One of those women is entrepreneur and makeup artist Dre Brown. Brown is a self-taught artist with over a decade of experience whose clientele includes Olympic Gold Medalist Gabby Douglas, K. Michelle, Tyson Beckford, Zoe Bell, Sufe Bradshaw, Jason Derulo, Tinashe, Tatyana Ali, Kevin Durant, MC Lyte, Marcus Scribner, Jidenna, and more. In fact, she was the makeup artist for #MeToo founder Tarana Burke when she appeared on the cover of the January/February 2018 BLACK ENTERPRISE Issue, 25 Black Women Who Are Changing The World.

Tarana Burke

Tarana Burke (Image: File)

In addition to her artistry, Brown, a self-esteem educator, has secured a partnership with Dove. Earlier this year, Dove released Project #ShowUs, a campaign created with the goal of shattering unrealistic beauty stereotypes for women. As a part of the project, the company partnered with women around the world to create a photo bank of 5,000 images shot by female photographers and non-binary individuals in partnership with Getty Images.

As someone who is passionate about helping women look and feel their best, Brown shared how women can tap into their power, boost their self-esteem, and the importance of self-definition in a sit-down interview with BLACK ENTERPRISE.

What does your work look like when you sit down with women to help them identify the best-self within them?

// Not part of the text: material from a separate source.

| Crystal | Space group | Case | Functional | Spin polarization ratio near the Fermi energy [%] | Highest spin magnetic moment among all atomic sites [Bohr magnetons] |
|---|---|---|---|---|---|
| Co3Ru | P6_3/mmc, #194 | (0001) facet, film thickness 4.0 Å | DFT-PBEsol | 17.10 | 1.641 |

What I love about working with Dove and what I love about our mission is that we create tools, and we put tools in the hands of very capable, able-bodied women, and we tell them your power is you’ve always had it. So what we do, if anything, is we help women to critically think about how they see themselves. The mission is to make beauty a source of confidence, not anxiety.

Now more than ever, black women can see themselves represented in mainstream media and in advertisements although that has not always been the norm. Given that black women aren’t a monolith, how can those who don’t see themselves remain encouraged and not have their esteem shattered by the media?

My hope is always that women will always lean on their power to choose what they believe about themselves. The one thing I always remind anyone that I’m working with, [whether] young girls [or] women, is that every belief that you have is a choice. In the industry that we work in, it’s our responsibility to make those choices as abundant as possible. But the power always lies in the consumers’ hands.

How can people practice feeling confident in showing up as their authentic-self in spaces that may not seem as inviting?

Being aesthetically affirmed is a huge part of being, you know, a female identity in this society we live in and it’s a visual culture. I think what women—no matter what you look like or what you represent—can do when they walk into spaces and know that they belong there, is to know that regardless of how you present yourself, you have something to offer, and to not get wrapped up in the aesthetics, when your gifts are not necessarily as tangible. So offer your gifts 100%, be 100% confident in your uniqueness, and understand that you don’t have to see yourself in every room that you belong in to know that you belong there. You alone are enough.